I was so in love, I bough sixteen CD’s.  One I would have bought even if it didn’t also include sensational music.  This John Santos Quintet: Perspectiva Fragmentada has two extraordinary quotes that alone made it worth the sale price:

1) “The artist must choose between freedom and slavery.” – Paul Robeson 

2) And my favorite, “It is no sign of good health to be well adjusted to a profoundly sick society.” – J. Krishnamurti

Hallelujah, no joke, what a gem of a store; it was a great day!

I’ll post again next Friday – have a great week.

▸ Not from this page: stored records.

Simulation summary

Pd7Cu4Ga (space group #164), (10-10)-oriented surface, 3.7 Å film by PET-OMAD-S (machine-learned potential) → specific surface energy 1.8 J m⁻²
Mg4La2IrRh (space group #38), (010)-oriented surface, 10.4 Å film by HSE12s (remark: doubtful: it includes the strain energy of another functional's geometry) → specific surface energy 0.9 J m⁻²
WPt5Cu4 (space group #123), (110)-oriented surface, 5.9 Å film by HISS (remark: doubtful: it includes the strain energy of another functional's geometry) → specific surface energy 2.2 J m⁻²
Zr2TiNi (space group #99), (110)-oriented surface, 8.7 Å film by r2SCAN meta-GGA → specific surface energy 1.6 J m⁻²
SrAuZn2Sn (space group I4mm), (100) surface, 6.7 Å film by DFT (PBEsol) → specific surface energy 0.9 J m⁻²
FrK2As (space group #225), (110)-oriented surface, 5.9 Å film by r2SCAN+D4 → specific surface energy 0.2 J m⁻²
La2AlSi (space group #11), (100)-oriented surface, 17.5 Å film by r2SCAN meta-GGA → specific surface energy 1.1 J m⁻²
B3P2As (space group #156), (11-20)-oriented surface, 9.8 Å film by DFT-LDA (remark: doubtful: it includes the strain energy of another functional's geometry) → specific surface energy 2.1 J m⁻²
Ti2WNi (space group #123), (110)-oriented surface, 6.6 Å film by HSE06 hybrid DFT (remark: doubtful: it includes the strain energy of another functional's geometry) → specific surface energy 2.6 J m⁻²
BaPt2Al2 (space group #129), (100)-oriented surface, 8.9 Å film by DFT (PBEsol) → specific surface energy 0.9 J m⁻²
NbSiC2 (space group #31), (100)-oriented surface, 4.8 Å film by PET-OMat-S (machine-learned potential) → specific surface energy 1.9 J m⁻²
MgCdZn4O6 (space group #12), (100)-oriented surface, 6.5 Å film by r2SCAN meta-GGA → specific surface energy 1.0 J m⁻²
ordered Sr0.5Ca0.5ZnSi (space group #164), (11-20)-oriented surface, 6.3 Å film by HSE06 hybrid DFT (remark: doubtful: it includes the strain energy of another functional's geometry) → specific surface energy 1.1 J m⁻²
TbAg2Si2 (space group #139), (100)-oriented surface, 4.1 Å film by r2SCAN meta-GGA → specific surface energy 1.3 J m⁻²
Ti2NbZn3 (space group #123), (110)-oriented surface, 6.0 Å film by r2SCAN meta-GGA → specific surface energy 2.0 J m⁻²
InGa2As3 (space group #5), (100)-oriented surface, 12.3 Å film by DFT (PBEsol) → specific surface energy 0.6 J m⁻²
First-principles data

| Crystal | Symmetry | Functional | Modulus of rigidity (Hill average) [GPa] | E_VRH [GPa] | Elastic stiffness coefficient c11 [GPa] | Elastic stiffness coefficient c12 [GPa] | Elastic stiffness coefficient c13 [GPa] | Elastic stiffness coefficient c33 [GPa] |
|---|---|---|---|---|---|---|---|---|
| trigonal AlIn3NP3 | P3m1, #156 | DFT-r2SCAN | 37.93 | 98.64 | 133.5 | 58.53 | 48.30 | 165.2 |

3 Responses to “Inspiration”

  1. Terry Sue says:

    Without a doubt, good could be had by putting The War of Art in young people’s hands and in the hands of those working with them. In the context of the author’s premise, where growth and inertia are diametrically opposed and in a death fight, kids are constantly under siege. Every day a young person tries to create a life that is fresh and new; they are trying to grow, to learn, to blossom. That innate life-force is anathema to the death wish of inertia. Resistance to growth is a killer instinct that destroys many a young person because they don’t understand what they’re up against. Pressfield makes a convincing case that what we think of as our own free will might actually be the opposite. It’s a force hell bent on destroying our innate good will, that is our will to thrive. Resistance gets us to take drugs and alcohol, to drive recklessly, to run with thugs, to screw ourselves into oblivion, to work ourselves into a fevered pitch over non-sense, to get injured repeatedly, or anything else that gets our eye of the ball. Resistance is a bully that is only happy when we’re shutting down. Young people I know are capable of a good fight; the trick is getting them to see and join the winning side.

  2. Rita says:

    Forgot to tell you – Mom read your book and we got to wondering about these characters and what they would do next. Funny that Mom did not cry while reading it like I did, and her husband died a few years ago, but not suddenly. In fact, it was the opposite of that – from altzeimers. Anyway, she liked it.
    Rita

  3. Rita says:

    Yes! This is a super great artist shot. Go with this one! And about The War of Art – I wonder how it would work in the schools, or prisons (same thing) or for parents of teenagers, and the kids, themselves. Resistance is everywhere! And so often in disguise.